Exercise text Start Marker

Onkyo NC-500 Net-Tunes Audio Network Receiver 
Home Theater Media Servers Music Servers
Written by Bryan Dailey   
Monday, 01 March 2004

Introduction
Playing your MP3 files isn’t just for sketchy speakers and poorly developed free software on your computer any more. Sales of Apple’s iPod are through the roof and now a new category, the music server, is gaining popularity. Talk of the computer and your home theater being one and the same (AKA: convergence) has been going on for quite some time and, with the NC-500 Nettunes Audio Network Receiver, Onkyo has taken another step closer to making the personal computer a fundamental part of your home theater system. For $399 (or $499 with two D-N3XA 2-way bass reflex speakers), the Onkyo NC-500 Net-Tunes™ Audio Network Receiver gives you powerful access to audio files stored on your computer from a remote location in your home or office. It also provides enhanced support for Internet radio and allows you to listen to both WMA (Windows Media) and MP3-format Internet radio stations. An AM/FM tuner allows you to listen to terrestrial radio through the NC-500.

The NC-500 is fairly small in size and resembles a CD or DVD player that has been chopped in half. At only eight-and-one-sixteenth inches wide, 11 inches deep, three-and-nine-sixteenths inches tall, it can easily be integrated into almost any home theater set-up and, if mounted on a rack shelf, there will be plenty of space on the side of the unit as a temporary space to store a small stack of CDs or a pair of headphones. The front of the unit is primarily comprised of a dark, tinted plastic display, framed by a matte silver border, 15 silver function buttons and an one-eighths-of-an-inch headphone jack. It’s an attractive piece that aesthetically goes with any system. When turned on, the 20x4 dot matrix LED display shows information such as song title, genre etc., which is an attention-getter from friends and neighbors who see the artist and song information scrolling by as the songs play.

Turning the NC-500 around, it looks like a miniature AV receiver. This is because, in fact, it is a receiver. Stereo speaker connectors are built into the back, with standard spring loaded speaker wire connections. A video output is available if you want to use your television or video display device to access the various menu options. An auxiliary stereo analog input is available via RCA connectors for adding a CD player or MP3 player directly to the NC-500. Two different stereo outputs are available. The fixed stereo analog output is used when connecting the NC-500 to a receiver that has its own speakers and volume control. If connecting it directly to a power amplifier that does not have volume control, the variable output should be used and the volume is controlled by the NC-500.

There isn’t a ton of power in the built-in amp: 2x27 watts at six ohms and 2x25 watts at eight ohms. The continuous average power rating is 2x15 watts into an eight ohm load or 2x17 into a six ohm load. However, this is more than adequate for a small pair of speakers if you choose to run the NC-500 outside of your larger home theater system.

Exercise text End Marker

Task instructions:
Using the Onkyo NC-500 review, answer these three questions.
1. How much does the NC-500 cost with two D-N3XA 2-way bass reflex speakers?
2. How many silver function buttons are on the front of the unit?
3. Which stereo output should be used when connecting the unit directly to a power amplifier that does not have volume control?

Dataset Start Marker

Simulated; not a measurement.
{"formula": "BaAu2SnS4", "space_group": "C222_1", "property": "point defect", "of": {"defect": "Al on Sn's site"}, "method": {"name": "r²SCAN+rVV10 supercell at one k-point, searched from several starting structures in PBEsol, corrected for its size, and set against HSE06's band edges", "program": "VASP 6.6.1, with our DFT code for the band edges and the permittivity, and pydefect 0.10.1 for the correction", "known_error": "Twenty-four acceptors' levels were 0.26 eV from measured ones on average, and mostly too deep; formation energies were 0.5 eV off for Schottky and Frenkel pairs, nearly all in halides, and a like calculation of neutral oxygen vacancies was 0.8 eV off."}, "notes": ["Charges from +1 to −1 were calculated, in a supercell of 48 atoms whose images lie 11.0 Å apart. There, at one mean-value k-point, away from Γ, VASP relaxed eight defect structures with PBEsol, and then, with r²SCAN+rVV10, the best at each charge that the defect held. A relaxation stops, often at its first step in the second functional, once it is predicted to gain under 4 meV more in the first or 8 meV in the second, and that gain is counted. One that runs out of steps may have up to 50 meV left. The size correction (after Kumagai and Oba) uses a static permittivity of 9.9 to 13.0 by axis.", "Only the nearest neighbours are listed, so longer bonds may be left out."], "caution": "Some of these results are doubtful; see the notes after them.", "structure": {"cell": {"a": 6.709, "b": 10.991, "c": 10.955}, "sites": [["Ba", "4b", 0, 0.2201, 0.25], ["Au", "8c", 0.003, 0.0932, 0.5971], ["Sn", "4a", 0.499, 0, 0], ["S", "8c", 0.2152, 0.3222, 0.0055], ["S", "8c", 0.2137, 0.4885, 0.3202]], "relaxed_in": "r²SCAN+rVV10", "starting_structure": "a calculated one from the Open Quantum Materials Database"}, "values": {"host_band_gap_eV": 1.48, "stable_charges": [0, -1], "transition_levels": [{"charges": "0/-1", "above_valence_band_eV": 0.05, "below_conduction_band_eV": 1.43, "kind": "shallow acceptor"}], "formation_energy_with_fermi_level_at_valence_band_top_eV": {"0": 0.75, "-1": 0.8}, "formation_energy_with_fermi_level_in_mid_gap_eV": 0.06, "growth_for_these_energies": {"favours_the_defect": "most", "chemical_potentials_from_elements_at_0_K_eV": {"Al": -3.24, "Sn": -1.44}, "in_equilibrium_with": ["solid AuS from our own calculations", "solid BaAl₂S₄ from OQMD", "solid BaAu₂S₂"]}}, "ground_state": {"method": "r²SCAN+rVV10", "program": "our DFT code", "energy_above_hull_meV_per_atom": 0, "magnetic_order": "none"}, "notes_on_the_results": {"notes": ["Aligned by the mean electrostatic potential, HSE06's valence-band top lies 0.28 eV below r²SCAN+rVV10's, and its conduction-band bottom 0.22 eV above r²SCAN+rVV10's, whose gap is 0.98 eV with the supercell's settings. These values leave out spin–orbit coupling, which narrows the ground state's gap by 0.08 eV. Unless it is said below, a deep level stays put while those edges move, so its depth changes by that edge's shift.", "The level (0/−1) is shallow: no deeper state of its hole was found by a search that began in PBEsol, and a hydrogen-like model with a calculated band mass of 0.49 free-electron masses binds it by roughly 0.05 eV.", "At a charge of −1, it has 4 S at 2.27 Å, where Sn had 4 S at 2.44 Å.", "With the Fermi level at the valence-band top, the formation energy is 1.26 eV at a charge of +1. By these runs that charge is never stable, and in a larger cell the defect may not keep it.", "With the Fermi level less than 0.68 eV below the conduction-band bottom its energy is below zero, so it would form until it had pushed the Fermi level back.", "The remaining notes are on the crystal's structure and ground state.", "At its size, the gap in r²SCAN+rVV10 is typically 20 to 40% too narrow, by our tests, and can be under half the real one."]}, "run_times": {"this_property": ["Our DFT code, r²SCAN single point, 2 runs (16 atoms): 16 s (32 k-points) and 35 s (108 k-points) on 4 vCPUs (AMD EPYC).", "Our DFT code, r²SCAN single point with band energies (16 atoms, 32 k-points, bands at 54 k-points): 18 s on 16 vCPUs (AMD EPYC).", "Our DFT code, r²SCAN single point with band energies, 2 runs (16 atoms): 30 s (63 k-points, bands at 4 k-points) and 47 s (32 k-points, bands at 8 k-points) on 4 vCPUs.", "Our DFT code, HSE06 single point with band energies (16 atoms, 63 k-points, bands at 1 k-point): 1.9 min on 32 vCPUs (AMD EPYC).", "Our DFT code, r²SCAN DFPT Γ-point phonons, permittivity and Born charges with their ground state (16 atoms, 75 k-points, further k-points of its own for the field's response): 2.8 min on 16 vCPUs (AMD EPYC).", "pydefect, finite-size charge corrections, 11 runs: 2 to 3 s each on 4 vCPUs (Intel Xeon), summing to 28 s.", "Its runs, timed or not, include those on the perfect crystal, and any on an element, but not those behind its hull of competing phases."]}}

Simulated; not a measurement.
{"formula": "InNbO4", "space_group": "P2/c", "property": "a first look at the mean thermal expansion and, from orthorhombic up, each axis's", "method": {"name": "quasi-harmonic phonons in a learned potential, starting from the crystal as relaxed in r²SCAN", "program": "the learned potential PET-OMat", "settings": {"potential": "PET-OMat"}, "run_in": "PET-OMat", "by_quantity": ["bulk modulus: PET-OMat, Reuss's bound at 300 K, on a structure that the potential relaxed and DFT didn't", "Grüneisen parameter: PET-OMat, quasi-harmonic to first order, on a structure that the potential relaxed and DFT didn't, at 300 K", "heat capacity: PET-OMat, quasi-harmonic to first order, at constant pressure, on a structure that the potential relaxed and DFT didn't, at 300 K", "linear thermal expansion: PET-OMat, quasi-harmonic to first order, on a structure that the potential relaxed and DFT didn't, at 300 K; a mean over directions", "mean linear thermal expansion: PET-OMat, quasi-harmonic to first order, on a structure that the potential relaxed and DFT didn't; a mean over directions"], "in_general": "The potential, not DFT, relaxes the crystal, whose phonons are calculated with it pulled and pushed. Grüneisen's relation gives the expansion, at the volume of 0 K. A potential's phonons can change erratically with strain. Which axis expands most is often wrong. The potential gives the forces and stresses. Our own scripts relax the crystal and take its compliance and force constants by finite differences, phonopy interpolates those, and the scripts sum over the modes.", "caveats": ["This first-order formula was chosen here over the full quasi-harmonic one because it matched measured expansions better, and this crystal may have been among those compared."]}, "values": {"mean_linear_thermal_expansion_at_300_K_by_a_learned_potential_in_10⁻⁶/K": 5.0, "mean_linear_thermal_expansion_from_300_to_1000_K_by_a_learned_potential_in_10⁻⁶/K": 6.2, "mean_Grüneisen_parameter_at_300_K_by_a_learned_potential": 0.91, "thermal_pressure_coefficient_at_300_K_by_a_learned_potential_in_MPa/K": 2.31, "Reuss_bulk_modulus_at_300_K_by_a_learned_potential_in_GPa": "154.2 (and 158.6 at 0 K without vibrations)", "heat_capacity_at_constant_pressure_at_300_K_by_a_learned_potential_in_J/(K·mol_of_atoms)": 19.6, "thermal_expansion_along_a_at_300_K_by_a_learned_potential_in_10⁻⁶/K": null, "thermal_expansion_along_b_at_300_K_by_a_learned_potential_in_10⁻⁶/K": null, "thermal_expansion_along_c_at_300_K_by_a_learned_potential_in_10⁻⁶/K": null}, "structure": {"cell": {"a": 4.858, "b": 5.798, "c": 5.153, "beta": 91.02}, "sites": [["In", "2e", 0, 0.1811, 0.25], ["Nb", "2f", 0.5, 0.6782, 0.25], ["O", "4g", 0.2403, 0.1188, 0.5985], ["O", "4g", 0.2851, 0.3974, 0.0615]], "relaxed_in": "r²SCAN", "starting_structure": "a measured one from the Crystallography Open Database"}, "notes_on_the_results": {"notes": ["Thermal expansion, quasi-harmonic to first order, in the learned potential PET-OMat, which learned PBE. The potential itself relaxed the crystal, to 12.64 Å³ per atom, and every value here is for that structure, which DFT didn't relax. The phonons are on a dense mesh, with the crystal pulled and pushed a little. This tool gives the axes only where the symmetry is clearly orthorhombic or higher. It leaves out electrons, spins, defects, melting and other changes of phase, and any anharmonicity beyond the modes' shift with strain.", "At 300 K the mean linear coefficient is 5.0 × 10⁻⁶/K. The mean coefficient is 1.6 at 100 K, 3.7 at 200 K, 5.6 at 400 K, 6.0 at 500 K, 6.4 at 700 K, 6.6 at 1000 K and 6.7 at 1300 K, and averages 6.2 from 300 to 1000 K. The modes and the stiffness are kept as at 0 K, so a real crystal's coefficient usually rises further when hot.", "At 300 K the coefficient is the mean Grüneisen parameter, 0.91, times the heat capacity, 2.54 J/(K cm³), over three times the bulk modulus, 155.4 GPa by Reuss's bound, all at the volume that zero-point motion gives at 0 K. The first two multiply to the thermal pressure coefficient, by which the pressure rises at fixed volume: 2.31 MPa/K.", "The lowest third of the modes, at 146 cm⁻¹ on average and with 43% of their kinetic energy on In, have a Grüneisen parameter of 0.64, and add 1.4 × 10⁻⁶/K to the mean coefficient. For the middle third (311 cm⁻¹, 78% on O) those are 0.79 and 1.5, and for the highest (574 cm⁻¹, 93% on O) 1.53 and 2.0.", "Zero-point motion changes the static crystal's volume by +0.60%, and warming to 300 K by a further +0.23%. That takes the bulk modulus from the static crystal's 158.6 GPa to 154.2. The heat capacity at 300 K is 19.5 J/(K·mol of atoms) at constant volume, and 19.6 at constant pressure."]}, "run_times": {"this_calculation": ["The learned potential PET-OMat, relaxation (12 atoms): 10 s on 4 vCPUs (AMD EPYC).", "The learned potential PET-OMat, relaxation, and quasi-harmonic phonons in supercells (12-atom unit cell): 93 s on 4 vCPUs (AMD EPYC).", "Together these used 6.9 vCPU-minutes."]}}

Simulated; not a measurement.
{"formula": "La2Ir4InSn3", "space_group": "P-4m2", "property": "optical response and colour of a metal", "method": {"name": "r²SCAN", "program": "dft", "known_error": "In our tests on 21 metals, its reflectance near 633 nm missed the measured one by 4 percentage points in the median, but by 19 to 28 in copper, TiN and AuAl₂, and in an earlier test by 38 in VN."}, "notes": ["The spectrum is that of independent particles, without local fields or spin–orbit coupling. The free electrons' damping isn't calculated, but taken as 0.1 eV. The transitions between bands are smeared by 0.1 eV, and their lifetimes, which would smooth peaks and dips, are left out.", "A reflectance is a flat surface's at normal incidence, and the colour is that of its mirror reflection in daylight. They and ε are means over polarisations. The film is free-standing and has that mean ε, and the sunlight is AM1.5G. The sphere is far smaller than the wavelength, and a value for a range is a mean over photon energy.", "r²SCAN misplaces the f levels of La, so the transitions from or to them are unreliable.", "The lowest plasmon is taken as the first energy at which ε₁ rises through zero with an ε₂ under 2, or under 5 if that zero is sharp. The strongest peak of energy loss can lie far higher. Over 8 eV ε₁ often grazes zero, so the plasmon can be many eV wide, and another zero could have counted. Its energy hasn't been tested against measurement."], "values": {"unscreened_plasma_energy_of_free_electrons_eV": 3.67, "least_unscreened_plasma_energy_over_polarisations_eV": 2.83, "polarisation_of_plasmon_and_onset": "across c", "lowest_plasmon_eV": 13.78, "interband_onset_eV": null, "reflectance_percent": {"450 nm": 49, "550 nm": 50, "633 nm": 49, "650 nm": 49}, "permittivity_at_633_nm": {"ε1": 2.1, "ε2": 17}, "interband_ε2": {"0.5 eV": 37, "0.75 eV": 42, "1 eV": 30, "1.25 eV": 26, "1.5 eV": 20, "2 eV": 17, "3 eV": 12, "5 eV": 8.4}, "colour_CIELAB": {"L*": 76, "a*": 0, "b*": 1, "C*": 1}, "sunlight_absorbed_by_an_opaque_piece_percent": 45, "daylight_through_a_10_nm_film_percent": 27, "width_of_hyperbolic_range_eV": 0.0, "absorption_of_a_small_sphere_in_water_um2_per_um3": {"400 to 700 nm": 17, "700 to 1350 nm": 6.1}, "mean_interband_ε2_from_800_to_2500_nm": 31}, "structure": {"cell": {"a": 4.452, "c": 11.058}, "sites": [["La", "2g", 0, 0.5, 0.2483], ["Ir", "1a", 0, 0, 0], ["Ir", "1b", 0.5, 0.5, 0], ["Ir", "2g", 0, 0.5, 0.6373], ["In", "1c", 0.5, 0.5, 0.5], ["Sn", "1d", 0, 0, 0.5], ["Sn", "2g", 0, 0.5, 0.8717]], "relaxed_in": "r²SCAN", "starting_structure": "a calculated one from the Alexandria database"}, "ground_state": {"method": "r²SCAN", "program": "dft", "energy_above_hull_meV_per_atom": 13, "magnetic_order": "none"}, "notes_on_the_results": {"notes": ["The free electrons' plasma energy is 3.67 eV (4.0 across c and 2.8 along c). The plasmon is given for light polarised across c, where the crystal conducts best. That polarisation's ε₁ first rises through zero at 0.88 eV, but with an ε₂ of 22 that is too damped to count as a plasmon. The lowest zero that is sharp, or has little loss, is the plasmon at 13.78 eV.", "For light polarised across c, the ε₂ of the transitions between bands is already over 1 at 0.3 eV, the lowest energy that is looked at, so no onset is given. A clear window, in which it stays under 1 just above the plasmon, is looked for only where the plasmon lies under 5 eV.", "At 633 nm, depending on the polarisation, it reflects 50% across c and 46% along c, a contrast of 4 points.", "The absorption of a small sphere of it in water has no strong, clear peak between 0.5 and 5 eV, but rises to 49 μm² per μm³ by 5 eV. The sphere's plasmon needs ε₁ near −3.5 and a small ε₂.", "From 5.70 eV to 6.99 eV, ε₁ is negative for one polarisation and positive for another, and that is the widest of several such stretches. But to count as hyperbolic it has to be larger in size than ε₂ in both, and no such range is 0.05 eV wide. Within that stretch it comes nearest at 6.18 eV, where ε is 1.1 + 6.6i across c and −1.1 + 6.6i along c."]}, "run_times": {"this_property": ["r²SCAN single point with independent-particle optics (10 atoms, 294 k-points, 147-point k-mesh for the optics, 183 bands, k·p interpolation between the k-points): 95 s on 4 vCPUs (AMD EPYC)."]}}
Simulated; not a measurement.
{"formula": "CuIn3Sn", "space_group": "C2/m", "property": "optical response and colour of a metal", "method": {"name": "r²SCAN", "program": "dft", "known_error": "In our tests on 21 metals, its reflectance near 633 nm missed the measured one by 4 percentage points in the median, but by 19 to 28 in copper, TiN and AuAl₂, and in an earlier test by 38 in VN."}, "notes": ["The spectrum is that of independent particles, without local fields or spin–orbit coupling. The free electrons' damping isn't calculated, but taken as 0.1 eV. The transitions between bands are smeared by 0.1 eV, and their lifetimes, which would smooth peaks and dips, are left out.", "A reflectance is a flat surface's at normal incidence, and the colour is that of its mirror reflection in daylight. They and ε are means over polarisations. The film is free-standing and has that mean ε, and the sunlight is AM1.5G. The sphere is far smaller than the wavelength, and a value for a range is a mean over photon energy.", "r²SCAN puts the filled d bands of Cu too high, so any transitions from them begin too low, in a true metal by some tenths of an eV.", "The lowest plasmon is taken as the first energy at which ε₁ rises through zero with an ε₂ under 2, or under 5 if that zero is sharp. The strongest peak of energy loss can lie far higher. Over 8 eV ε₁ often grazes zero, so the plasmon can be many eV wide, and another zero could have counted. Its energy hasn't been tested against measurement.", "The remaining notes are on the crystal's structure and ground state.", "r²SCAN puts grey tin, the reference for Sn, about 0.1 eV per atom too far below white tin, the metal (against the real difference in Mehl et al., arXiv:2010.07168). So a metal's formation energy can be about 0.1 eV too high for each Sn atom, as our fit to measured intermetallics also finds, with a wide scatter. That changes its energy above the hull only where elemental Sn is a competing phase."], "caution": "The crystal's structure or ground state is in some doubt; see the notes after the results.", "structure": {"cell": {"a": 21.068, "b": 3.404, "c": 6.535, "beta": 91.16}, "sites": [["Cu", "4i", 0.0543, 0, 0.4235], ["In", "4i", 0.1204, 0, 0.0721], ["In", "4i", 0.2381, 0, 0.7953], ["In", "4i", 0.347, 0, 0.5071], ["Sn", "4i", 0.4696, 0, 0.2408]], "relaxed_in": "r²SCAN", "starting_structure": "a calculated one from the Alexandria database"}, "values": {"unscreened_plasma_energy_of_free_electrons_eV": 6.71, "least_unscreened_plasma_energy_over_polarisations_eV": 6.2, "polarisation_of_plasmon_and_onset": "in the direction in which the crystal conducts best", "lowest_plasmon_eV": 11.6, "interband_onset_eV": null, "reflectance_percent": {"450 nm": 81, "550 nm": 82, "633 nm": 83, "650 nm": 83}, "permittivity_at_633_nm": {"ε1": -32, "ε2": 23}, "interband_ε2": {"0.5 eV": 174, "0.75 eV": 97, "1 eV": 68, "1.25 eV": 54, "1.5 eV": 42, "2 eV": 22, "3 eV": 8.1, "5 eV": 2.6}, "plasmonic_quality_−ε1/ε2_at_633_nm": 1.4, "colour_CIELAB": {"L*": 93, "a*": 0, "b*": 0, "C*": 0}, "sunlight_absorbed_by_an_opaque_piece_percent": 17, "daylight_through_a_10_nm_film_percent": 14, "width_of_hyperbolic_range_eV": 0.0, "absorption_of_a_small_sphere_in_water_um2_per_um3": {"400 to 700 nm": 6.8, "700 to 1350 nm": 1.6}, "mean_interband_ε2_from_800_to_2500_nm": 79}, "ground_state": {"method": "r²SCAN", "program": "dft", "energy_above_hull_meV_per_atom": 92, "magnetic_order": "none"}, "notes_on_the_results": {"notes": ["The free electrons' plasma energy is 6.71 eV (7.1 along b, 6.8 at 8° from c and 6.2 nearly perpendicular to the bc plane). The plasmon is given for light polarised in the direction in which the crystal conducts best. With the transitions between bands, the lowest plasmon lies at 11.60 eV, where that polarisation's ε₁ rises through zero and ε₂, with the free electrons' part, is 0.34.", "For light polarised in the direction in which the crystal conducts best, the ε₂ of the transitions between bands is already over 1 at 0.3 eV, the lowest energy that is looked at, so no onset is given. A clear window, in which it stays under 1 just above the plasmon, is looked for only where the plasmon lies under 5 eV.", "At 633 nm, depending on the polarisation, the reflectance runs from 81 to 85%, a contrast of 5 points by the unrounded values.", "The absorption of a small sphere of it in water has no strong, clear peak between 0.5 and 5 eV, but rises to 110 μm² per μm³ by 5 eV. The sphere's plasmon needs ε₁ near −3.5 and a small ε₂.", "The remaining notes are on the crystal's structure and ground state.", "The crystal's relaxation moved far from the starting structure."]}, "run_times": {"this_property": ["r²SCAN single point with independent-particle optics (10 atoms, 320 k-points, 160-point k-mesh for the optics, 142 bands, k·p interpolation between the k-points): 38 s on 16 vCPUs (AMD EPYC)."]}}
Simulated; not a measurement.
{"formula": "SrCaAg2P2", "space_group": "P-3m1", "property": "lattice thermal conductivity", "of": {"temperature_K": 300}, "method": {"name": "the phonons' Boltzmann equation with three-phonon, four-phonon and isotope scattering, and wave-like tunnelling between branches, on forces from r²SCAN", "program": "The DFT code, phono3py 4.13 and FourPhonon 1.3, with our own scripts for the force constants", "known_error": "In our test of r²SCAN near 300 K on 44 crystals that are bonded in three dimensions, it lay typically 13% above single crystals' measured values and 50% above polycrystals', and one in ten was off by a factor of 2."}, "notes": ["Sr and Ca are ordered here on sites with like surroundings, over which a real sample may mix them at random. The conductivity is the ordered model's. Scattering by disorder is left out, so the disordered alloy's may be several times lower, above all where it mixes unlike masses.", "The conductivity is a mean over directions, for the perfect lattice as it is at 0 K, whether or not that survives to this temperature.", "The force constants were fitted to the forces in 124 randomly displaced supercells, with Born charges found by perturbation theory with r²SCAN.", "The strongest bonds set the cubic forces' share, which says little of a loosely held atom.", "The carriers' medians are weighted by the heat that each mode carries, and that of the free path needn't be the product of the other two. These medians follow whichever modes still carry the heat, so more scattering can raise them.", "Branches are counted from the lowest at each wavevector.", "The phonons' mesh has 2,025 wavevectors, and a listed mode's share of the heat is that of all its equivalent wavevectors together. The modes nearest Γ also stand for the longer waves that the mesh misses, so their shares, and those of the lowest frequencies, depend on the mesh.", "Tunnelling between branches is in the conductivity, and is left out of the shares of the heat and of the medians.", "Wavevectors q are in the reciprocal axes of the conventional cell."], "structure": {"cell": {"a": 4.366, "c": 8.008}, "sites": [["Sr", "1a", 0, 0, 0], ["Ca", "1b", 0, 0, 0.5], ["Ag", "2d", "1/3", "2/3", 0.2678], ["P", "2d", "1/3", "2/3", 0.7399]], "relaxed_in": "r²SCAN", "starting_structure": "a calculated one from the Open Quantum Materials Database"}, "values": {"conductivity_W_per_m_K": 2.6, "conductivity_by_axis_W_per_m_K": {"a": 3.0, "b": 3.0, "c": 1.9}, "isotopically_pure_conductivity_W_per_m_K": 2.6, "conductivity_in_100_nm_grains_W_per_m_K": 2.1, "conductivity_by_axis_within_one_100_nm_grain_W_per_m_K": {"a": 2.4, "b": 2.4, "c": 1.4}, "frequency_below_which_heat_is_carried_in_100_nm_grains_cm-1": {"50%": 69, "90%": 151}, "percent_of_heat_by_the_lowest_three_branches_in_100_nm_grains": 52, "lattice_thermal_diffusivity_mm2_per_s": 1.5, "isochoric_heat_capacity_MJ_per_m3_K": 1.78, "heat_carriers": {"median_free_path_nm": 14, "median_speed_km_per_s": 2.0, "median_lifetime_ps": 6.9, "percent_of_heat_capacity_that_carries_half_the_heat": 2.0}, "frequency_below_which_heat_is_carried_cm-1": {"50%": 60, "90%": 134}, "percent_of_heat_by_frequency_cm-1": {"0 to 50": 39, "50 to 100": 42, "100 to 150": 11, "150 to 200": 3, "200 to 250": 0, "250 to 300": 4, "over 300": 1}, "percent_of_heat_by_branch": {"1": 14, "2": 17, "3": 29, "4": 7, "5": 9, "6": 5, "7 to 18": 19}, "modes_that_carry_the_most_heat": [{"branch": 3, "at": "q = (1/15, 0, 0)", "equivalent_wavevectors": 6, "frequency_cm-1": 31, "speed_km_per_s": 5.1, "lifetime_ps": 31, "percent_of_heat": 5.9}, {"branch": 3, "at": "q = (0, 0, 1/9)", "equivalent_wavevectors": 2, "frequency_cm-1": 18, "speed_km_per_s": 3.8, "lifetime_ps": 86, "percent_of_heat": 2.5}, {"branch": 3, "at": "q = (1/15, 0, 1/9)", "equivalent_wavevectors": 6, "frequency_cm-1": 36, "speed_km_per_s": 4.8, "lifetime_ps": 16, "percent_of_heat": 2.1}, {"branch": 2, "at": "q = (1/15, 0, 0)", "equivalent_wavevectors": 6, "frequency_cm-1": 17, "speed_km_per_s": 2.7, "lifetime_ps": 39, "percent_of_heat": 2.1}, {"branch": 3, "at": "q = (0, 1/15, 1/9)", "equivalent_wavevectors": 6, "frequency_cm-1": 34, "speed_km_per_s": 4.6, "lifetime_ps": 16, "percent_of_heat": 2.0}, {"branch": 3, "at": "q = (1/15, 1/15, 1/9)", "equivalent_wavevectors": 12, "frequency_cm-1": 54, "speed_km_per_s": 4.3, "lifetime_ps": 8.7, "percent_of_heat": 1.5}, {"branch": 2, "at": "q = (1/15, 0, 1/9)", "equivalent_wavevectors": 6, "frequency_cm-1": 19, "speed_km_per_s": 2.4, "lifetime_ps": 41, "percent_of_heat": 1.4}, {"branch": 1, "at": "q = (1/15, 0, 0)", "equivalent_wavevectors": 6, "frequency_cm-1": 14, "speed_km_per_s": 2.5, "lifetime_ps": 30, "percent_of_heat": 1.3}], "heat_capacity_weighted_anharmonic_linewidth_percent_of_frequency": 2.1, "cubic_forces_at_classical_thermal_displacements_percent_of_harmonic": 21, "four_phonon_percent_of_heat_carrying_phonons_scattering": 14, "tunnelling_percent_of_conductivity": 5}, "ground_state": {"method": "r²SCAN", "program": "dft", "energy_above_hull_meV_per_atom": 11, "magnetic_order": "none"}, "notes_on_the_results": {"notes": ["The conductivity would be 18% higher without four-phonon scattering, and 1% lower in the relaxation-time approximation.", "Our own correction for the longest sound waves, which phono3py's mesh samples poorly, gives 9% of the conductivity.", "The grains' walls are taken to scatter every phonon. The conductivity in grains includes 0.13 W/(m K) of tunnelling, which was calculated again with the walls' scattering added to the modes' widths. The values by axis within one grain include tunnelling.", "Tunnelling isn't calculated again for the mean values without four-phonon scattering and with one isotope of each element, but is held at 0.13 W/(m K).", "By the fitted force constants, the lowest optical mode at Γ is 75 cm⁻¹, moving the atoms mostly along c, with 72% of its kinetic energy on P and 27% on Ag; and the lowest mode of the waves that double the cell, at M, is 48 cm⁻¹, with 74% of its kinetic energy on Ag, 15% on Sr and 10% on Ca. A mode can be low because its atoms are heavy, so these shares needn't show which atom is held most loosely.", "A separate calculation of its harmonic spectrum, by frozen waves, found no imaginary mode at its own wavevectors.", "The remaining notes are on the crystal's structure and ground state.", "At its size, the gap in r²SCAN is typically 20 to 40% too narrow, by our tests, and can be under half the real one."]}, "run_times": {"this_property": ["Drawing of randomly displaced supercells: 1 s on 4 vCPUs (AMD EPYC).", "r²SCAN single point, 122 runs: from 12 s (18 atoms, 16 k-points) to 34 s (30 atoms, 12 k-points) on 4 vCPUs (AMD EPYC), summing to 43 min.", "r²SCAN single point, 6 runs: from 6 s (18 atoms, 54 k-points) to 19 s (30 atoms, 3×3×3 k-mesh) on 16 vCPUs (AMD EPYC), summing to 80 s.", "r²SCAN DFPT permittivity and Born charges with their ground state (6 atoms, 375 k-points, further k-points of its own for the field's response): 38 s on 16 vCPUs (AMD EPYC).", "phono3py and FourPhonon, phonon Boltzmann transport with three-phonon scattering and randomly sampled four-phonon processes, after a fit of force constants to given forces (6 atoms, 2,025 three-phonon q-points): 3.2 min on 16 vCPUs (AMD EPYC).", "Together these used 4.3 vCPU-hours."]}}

Dataset End Marker

Problem solution:
1. $499
2. 15
3. The variable output